Photocatalytic two electron oxygen reduction reaction is considered to be a promising approach for green H₂O₂ production. Herein, for the first time, an intramolecular donor–acceptor (D–A) conjugated polymer was constructed in resorcinol-formaldehyde (RF) resin by embedding benzothiadiazole. As a typical electron deficient group, the introduction of benzothiadiazole can increase the specific surface area of RF and expose more active sites, and the hydrophobicity was also improved, thereby enhancing the affinity of RF to O₂. Owing to the potential difference between the electron donor and acceptor, the formation of a D–A conjugated polymer can provide a driving force to separate photoinduced charge, prolonging the lifetime of photogenerated charge and restraining the recombination of photogenerated electrons and holes. Furthermore, the light absorption ability of RF was enhanced after the introduction of benzothiadiazole.

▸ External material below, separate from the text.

{"compound": "type-I clathrate Ba4Si23", "system": "dilute Ti dopant", "method": "r2SCAN", "remark": "it replaces Si", "enthalpy of dissolution per solute atom at saturation [eV]": 1.62, "solute misfit volume [Å³ per solute atom]": 11.5, "solute magnetic moment [Bohr magnetons]": 1.0}
{"compound": "Tl5Ce3", "space_group": "Cmcm", "system": "(111) surface, terminated by Ce over Ce and 3 Tl", "method": "r2SCAN", "γ_surf [J m⁻²]": 0.78}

As expected, the catalyst (namely RF-BZ) exhibited excellent performance in photocatalytic H₂O₂ evolution, and the highest yield of H₂O₂ over RF-BZ can reach 2553.2 μmol g⁻¹. More importantly, the thermodynamic analysis based on DFT calculations revealed that the introduction of benzothiadiazole can reduce the adsorption energy of O₂ over RF, and the Gibbs free energy of the rate-determining step for the two-electron oxygen reduction reaction was also reduced to 0.28 eV from 2.05 eV. In short, the current study provides a valuable reference for future research on photocatalytic H₂O₂ production.